▶ Prompt:
All of the data needs to come back exactly as written.

▶ Given information:
================================

"note": "Its form is shallow in r²SCAN, and may ionise in a larger cell.", "r²SCAN": 157.0, "LAK": 141.0, "HSE06": 147.0}, {"member": "cell 3, site 145, H 173 (Ga2)", "r²SCAN": 117.0, "LAK": 114.0, "HSE06": 106.0}, {"member": "cell 3, site 92, H 173 (Ga2)", "r²SCAN": 40.0, "LAK": 22.0, "HSE06": 34.0}, {"member": "cell 4, site 130, H 173 (Ga2)", "r²SCAN": 149.0, "LAK": 138.0, "HSE06": 138.0}, {"member": "cell 4, site 165, H 173 (Ga2)", "r²SCAN": 3.0, "LAK": 2.0, "HSE06": 2.0}, {"member": "cell 4, site 169, H 173 (Ga2)", "r²SCAN": 207.0, "LAK": 191.0, "HSE06": 192.0}, {"member": "cell 5, site 133, H 173 (Ga2)", "r²SCAN": 125.0, "LAK": 110.0, "HSE06": 113.0}, {"member": "cell 5, site 72, H 173 (Ga)", "r²SCAN": 103.0, "LAK": 102.0, "HSE06": 92.0}, {"member": "cell 5, site 85, H 173 (Ga2)", "r²SCAN": 77.0, "LAK": 66.0, "HSE06": 69.0}, {"member": "cell 6, site 141, H 173 (GaZn)", "note": "Its form is shallow in r²SCAN, and may ionise in a larger cell.", "r²SCAN": 211.0, "LAK": 208.0, "HSE06": 200.0}, {"member": "cell 6, site 142, H 173 (Ga3)", "r²SCAN": 174.0, "LAK": 151.0, "HSE06": 161.0}, {"member": "cell 7, site 167, H 173 (Ga)", "r²SCAN": 4.0, "LAK": 3.0, "HSE06": 4.0}, {"member": "cell 7, site 72, H 173 (Ga2)", "r²SCAN": -1.0, "LAK": -2.0, "HSE06": -1.0}, {"member": "cell 7, site 93, H 173 (Ga)", "r²SCAN": 17.0, "LAK": 15.0, "HSE06": 12.0}, {"member": "cell 8, site 132, H 173 (Ga2)", "note": "Its form relaxes to another structure in HSE06.", "r²SCAN": 87.0, "LAK": 74.0, "HSE06": 79.0}, {"member": "cell 8, site 161, H 173 (GaZn)", "r²SCAN": 6.0, "LAK": 7.0, "HSE06": 5.0}], "agreement": {"margin": 10.0, "all methods": {"on_each_member's_sign": {"agree": 16, "disagree": 0, "too_close_to_tell": 5}, "on_each_pair's_order": {"agree": 184, "disagree": 0, "too_close_to_tell": 26}}, "LAK against r²SCAN": {"on_each_member's_sign": {"agree": 16, "disagree": 0, "too_close_to_tell": 5}, "on_each_pair's_order": {"agree": 187, "disagree": 0, "too_close_to_tell": 23}, "mean_difference": -7.52, "mean_absolute_difference_as_percent_of_the_mean_size": 8.2, "mean_absolute_difference_in_changes_between_members_as_percent_of_their_mean_size": 9.6}, "HSE06 against r²SCAN": {"on_each_member's_sign": {"agree": 16, "disagree": 0, "too_close_to_tell": 5}, "on_each_pair's_order": {"agree": 187, "disagree": 0, "too_close_to_tell": 23}, "mean_difference": -8.29, "mean_absolute_difference_as_percent_of_the_mean_size": 8.6, "mean_absolute_difference_in_changes_between_members_as_percent_of_their_mean_size": 6.1}}}]}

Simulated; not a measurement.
{"formula": "Al2O3", "space_group": "R-3c", "property": "a dopant's or impurity's charge states, levels and formation energy", "of": {"defect": "Ca on Al's site"}, "series": ["Guests on Al's site in Al2O3 (R-3c)", "Ca on Al's site in different crystals"], "results": {"r²SCAN": {"method": {"name": "r²SCAN supercell at one k-point, searched from several starting structures in PBEsol, corrected for its size, and set against HSE06's band edges, with the energies of the states that are stable or nearly so from a larger supercell of 190 atoms", "program": "VASP 6.6.1 for the supercells and the alignment of the band edges, and our DFT code for the host's permittivities, gap in HSE06 and competing phases, with our own scripts for the search, the relaxations and the size correction", "known_error": "As it's run here, 23 levels of single acceptors were 0.20 eV from measured ones on average, or 48% of their mean depth, and mostly too deep. It gave no value for 1 more, which may be the harder ones. The tests of the method as it's run here weren't blind: the calculation, and our rules for which values count, were refined after results on those cases had been seen, though nothing was fitted to them. With earlier builds and no larger supercell, a blind test missed our pass mark on 15 acceptors, whose depths were 0.20 eV from measured ones on average (75% of the mean depth), and mostly too large. Localised holes have come out as much as 0.8 eV too deep, which for Zn in Ga₂O₃ was 108% of the measured depth. Formation energies were checked only for 8 interstitial 3d metals in Si, and were 0.43 eV (16%) from measured ones on average, and mostly too low.", "formation_energies": "They are VASP's, all lowered by 0.17 eV, which is our DFT code's difference from it on single points at a charge of −1, each with its own elements. That is because VASP's PAW files here are lighter."}, "values": {"host_band_gap_in_HSE06_eV": 8.11, "stable_charges": [0, -1], "further_charges_may_be_stable": true, "transition_levels": [{"charges": "0/-1", "rests_on": "the carrier's orbital in the distorted cell without it, which avoids self-interaction", "above_valence_band_eV": 1.85, "below_conduction_band_eV": 6.26, "kind": "hole localised at the defect"}], "formation_energy_with_fermi_level_at_valence_band_top_eV": {"+1": 4.34, "0": 3.7, "-1": 5.55}, "formation_energy_with_fermi_level_in_mid_gap_eV": 1.49, "growth_for_these_energies": {"favours_the_defect": "most", "chemical_potentials_from_elements_at_0_K_eV": {"Ca": -5.62, "Al": -6.62}, "in_equilibrium_with": ["O₂ gas at 1000 K and 1 bar", "solid CaAl₂O₄ from the Materials Project"]}, "unpaired_electrons": {"0": 1, "-1": 0}, "capture_of_a_carrier": {"charge_before": 0, "captures": "electron", "zero_phonon_line_eV": 6.26, "relaxation_energy_eV": 1.57, "mean_phonon_energy_meV": 88, "huang_rhys_factor": 17.7, "classical_barrier_to_nonradiative_capture_eV": 3.51, "emission_peak_if_radiative_eV": 4.69, "emission_width_at_300_K_eV": 0.91}}, "bader_charges": {"method": "Bader's partition of r²SCAN's density in our DFT code, on VASP's structures and spins, in units of e. They are usually much smaller than formal charges.", "by_the_cell's_charge": {"−1": {"guest": 1.51, "atom_that_it_replaces": 2.6, "nearest_neighbours": [{"element": "O", "count": 6, "mean_charge": -1.69, "in_the_perfect_crystal": -1.73}]}}}, "second_code": {"method": "Our DFT code repeated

================================

▶ Task solution:
"note": "Its form is shallow in r²SCAN, and may ionise in a larger cell.", "r²SCAN": 157.0, "LAK": 141.0, "HSE06": 147.0}, {"member": "cell 3, site 145, H 173 (Ga2)", "r²SCAN": 117.0, "LAK": 114.0, "HSE06": 106.0}, {"member": "cell 3, site 92, H 173 (Ga2)", "r²SCAN": 40.0, "LAK": 22.0, "HSE06": 34.0}, {"member": "cell 4, site 130, H 173 (Ga2)", "r²SCAN": 149.0, "LAK": 138.0, "HSE06": 138.0}, {"member": "cell 4, site 165, H 173 (Ga2)", "r²SCAN": 3.0, "LAK": 2.0, "HSE06": 2.0}, {"member": "cell 4, site 169, H 173 (Ga2)", "r²SCAN": 207.0, "LAK": 191.0, "HSE06": 192.0}, {"member": "cell 5, site 133, H 173 (Ga2)", "r²SCAN": 125.0, "LAK": 110.0, "HSE06": 113.0}, {"member": "cell 5, site 72, H 173 (Ga)", "r²SCAN": 103.0, "LAK": 102.0, "HSE06": 92.0}, {"member": "cell 5, site 85, H 173 (Ga2)", "r²SCAN": 77.0, "LAK": 66.0, "HSE06": 69.0}, {"member": "cell 6, site 141, H 173 (GaZn)", "note": "Its form is shallow in r²SCAN, and may ionise in a larger cell.", "r²SCAN": 211.0, "LAK": 208.0, "HSE06": 200.0}, {"member": "cell 6, site 142, H 173 (Ga3)", "r²SCAN": 174.0, "LAK": 151.0, "HSE06": 161.0}, {"member": "cell 7, site 167, H 173 (Ga)", "r²SCAN": 4.0, "LAK": 3.0, "HSE06": 4.0}, {"member": "cell 7, site 72, H 173 (Ga2)", "r²SCAN": -1.0, "LAK": -2.0, "HSE06": -1.0}, {"member": "cell 7, site 93, H 173 (Ga)", "r²SCAN": 17.0, "LAK": 15.0, "HSE06": 12.0}, {"member": "cell 8, site 132, H 173 (Ga2)", "note": "Its form relaxes to another structure in HSE06.", "r²SCAN": 87.0, "LAK": 74.0, "HSE06": 79.0}, {"member": "cell 8, site 161, H 173 (GaZn)", "r²SCAN": 6.0, "LAK": 7.0, "HSE06": 5.0}], "agreement": {"margin": 10.0, "all methods": {"on_each_member's_sign": {"agree": 16, "disagree": 0, "too_close_to_tell": 5}, "on_each_pair's_order": {"agree": 184, "disagree": 0, "too_close_to_tell": 26}}, "LAK against r²SCAN": {"on_each_member's_sign": {"agree": 16, "disagree": 0, "too_close_to_tell": 5}, "on_each_pair's_order": {"agree": 187, "disagree": 0, "too_close_to_tell": 23}, "mean_difference": -7.52, "mean_absolute_difference_as_percent_of_the_mean_size": 8.2, "mean_absolute_difference_in_changes_between_members_as_percent_of_their_mean_size": 9.6}, "HSE06 against r²SCAN": {"on_each_member's_sign": {"agree": 16, "disagree": 0, "too_close_to_tell": 5}, "on_each_pair's_order": {"agree": 187, "disagree": 0, "too_close_to_tell": 23}, "mean_difference": -8.29, "mean_absolute_difference_as_percent_of_the_mean_size": 8.6, "mean_absolute_difference_in_changes_between_members_as_percent_of_their_mean_size": 6.1}}}]}

Simulated; not a measurement.
{"formula": "Al2O3", "space_group": "R-3c", "property": "a dopant's or impurity's charge states, levels and formation energy", "of": {"defect": "Ca on Al's site"}, "series": ["Guests on Al's site in Al2O3 (R-3c)", "Ca on Al's site in different crystals"], "results": {"r²SCAN": {"method": {"name": "r²SCAN supercell at one k-point, searched from several starting structures in PBEsol, corrected for its size, and set against HSE06's band edges, with the energies of the states that are stable or nearly so from a larger supercell of 190 atoms", "program": "VASP 6.6.1 for the supercells and the alignment of the band edges, and our DFT code for the host's permittivities, gap in HSE06 and competing phases, with our own scripts for the search, the relaxations and the size correction", "known_error": "As it's run here, 23 levels of single acceptors were 0.20 eV from measured ones on average, or 48% of their mean depth, and mostly too deep. It gave no value for 1 more, which may be the harder ones. The tests of the method as it's run here weren't blind: the calculation, and our rules for which values count, were refined after results on those cases had been seen, though nothing was fitted to them. With earlier builds and no larger supercell, a blind test missed our pass mark on 15 acceptors, whose depths were 0.20 eV from measured ones on average (75% of the mean depth), and mostly too large. Localised holes have come out as much as 0.8 eV too deep, which for Zn in Ga₂O₃ was 108% of the measured depth. Formation energies were checked only for 8 interstitial 3d metals in Si, and were 0.43 eV (16%) from measured ones on average, and mostly too low.", "formation_energies": "They are VASP's, all lowered by 0.17 eV, which is our DFT code's difference from it on single points at a charge of −1, each with its own elements. That is because VASP's PAW files here are lighter."}, "values": {"host_band_gap_in_HSE06_eV": 8.11, "stable_charges": [0, -1], "further_charges_may_be_stable": true, "transition_levels": [{"charges": "0/-1", "rests_on": "the carrier's orbital in the distorted cell without it, which avoids self-interaction", "above_valence_band_eV": 1.85, "below_conduction_band_eV": 6.26, "kind": "hole localised at the defect"}], "formation_energy_with_fermi_level_at_valence_band_top_eV": {"+1": 4.34, "0": 3.7, "-1": 5.55}, "formation_energy_with_fermi_level_in_mid_gap_eV": 1.49, "growth_for_these_energies": {"favours_the_defect": "most", "chemical_potentials_from_elements_at_0_K_eV": {"Ca": -5.62, "Al": -6.62}, "in_equilibrium_with": ["O₂ gas at 1000 K and 1 bar", "solid CaAl₂O₄ from the Materials Project"]}, "unpaired_electrons": {"0": 1, "-1": 0}, "capture_of_a_carrier": {"charge_before": 0, "captures": "electron", "zero_phonon_line_eV": 6.26, "relaxation_energy_eV": 1.57, "mean_phonon_energy_meV": 88, "huang_rhys_factor": 17.7, "classical_barrier_to_nonradiative_capture_eV": 3.51, "emission_peak_if_radiative_eV": 4.69, "emission_width_at_300_K_eV": 0.91}}, "bader_charges": {"method": "Bader's partition of r²SCAN's density in our DFT code, on VASP's structures and spins, in units of e. They are usually much smaller than formal charges.", "by_the_cell's_charge": {"−1": {"guest": 1.51, "atom_that_it_replaces": 2.6, "nearest_neighbours": [{"element": "O", "count": 6, "mean_charge": -1.69, "in_the_perfect_crystal": -1.73}]}}}, "second_code": {"method": "Our DFT code repeated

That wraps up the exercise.